_PAGE TEXT_.
= Beginning of Section =

Yet the most ironic moment in the Greek denouement will come when fractional reserve lending collapses onto itself:
Stavropoulos and her friends have a new strategy to deal with their daily expenses. “We charge everything to our credit cards,” she says. If the Greek banks fail, they won’t be able to collect the outstanding debts, she argues. “If they want to mess me around, I will do the same to them.”
In other words, Greece is now America, where the vast majority of people also live on credit alone, and have taken up the following motto when dealing with banks: “you pretend to be solvent, we pretend to have money.”
At the end of the day, it is all just one big global monetary circle jerk, only this time in reverse, as the snake of fractional reserve banking has finally started to eat its own tail. With people spending money they don’t have, and in debt to their eyeballs to a banking system that itself is just as insolvent, is there any wonder that nobody really panics any more over daily threats the grand reset is finally coming?
They’ll still be in denial as the Welfare State and global economy collapses around them. There are none so blind as those who refuse to see.
According to the Senate Budget Committee Republicans, America is wracking up debt faster than our EU counterparts:
Today’s European debate isn’t about governmental austerity, it’s about governmental reality. Ultimately, the argument is not whether governments can keep trying to stimulate their economies, but when their creditors will quit financing it. Somehow, Europe’s governments, teetering on tilting economies, have missed this point; we can only hope that Washington hasn’t.
We are witnessing a prolonged domino-effect among the world’s economically intrusive states. It began over two decades ago with the fall of the USSR and communism across Eastern Europe. Now the dominoes are falling into Western Europe — Greece, Portugal, Spain, and Italy, all are threatened with economic collapse.
By now, the obvious should be axiom: A state cannot run an economy and a state-run economy cannot sustain its state. The more of its economy a government consumes, the less productive its economy becomes. And the more dependent its subpar economy then becomes on its government.
This vicious cycle creates a widening gap between what the government promises and what its economy can deliver. The government resorts to spending more, while its economy responds by producing increasingly less of the revenue needed to finance the government’s increasing spending.

= End of Section =

_EXERCISE DETAILS_.
List the four Western European countries that the passage on government debt and failing economies says are threatened with economic collapse.

_DATA EXCERPTS_.
= Beginning of Section =

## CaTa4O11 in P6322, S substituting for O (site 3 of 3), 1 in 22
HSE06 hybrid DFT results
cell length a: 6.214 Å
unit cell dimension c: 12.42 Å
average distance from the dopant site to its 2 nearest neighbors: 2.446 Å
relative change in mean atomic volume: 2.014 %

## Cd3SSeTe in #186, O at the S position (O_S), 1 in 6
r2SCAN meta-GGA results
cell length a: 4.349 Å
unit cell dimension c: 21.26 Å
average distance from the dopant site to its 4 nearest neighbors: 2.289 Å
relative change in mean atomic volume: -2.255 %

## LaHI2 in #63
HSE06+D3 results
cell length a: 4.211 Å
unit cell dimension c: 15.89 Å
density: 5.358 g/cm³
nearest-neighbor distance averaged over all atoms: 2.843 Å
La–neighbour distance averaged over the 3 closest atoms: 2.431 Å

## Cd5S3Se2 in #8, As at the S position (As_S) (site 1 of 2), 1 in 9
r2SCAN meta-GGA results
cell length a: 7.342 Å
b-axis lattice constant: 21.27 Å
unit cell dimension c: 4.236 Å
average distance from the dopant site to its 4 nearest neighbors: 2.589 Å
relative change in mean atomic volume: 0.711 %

= End of Section =
= Beginning of Section =

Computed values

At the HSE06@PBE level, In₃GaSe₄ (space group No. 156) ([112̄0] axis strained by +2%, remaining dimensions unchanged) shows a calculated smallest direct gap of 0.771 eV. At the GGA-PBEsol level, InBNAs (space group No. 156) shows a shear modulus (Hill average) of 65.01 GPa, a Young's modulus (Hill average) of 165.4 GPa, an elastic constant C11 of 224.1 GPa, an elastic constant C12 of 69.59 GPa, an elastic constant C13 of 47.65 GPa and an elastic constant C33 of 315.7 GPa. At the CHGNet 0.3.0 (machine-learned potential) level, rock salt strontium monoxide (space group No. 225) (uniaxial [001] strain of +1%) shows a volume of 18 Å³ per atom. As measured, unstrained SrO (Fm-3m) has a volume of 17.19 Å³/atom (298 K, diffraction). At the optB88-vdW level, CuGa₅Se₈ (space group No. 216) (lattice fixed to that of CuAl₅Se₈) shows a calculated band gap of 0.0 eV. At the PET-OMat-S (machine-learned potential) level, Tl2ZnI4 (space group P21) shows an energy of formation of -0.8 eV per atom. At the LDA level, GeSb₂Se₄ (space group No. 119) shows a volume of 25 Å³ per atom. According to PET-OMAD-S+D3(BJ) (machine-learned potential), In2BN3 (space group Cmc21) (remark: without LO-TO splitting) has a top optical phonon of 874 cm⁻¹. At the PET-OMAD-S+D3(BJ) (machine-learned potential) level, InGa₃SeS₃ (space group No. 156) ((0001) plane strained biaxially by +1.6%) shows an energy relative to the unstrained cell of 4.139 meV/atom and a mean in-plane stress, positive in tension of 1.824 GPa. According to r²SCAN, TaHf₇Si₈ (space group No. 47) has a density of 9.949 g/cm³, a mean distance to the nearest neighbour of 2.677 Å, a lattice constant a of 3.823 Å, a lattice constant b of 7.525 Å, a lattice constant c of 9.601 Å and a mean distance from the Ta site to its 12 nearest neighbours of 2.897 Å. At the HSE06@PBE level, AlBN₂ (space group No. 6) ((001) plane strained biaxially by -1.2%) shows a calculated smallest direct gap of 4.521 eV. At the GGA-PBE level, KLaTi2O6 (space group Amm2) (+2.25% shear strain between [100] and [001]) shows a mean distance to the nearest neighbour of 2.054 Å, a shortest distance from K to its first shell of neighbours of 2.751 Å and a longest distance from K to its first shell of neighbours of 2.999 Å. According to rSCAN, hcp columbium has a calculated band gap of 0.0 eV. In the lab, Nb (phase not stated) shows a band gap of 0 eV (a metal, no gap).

= End of Section =

_SOLUTION TO THIS PROBLEM_.
Greece, Portugal, Spain, and Italy.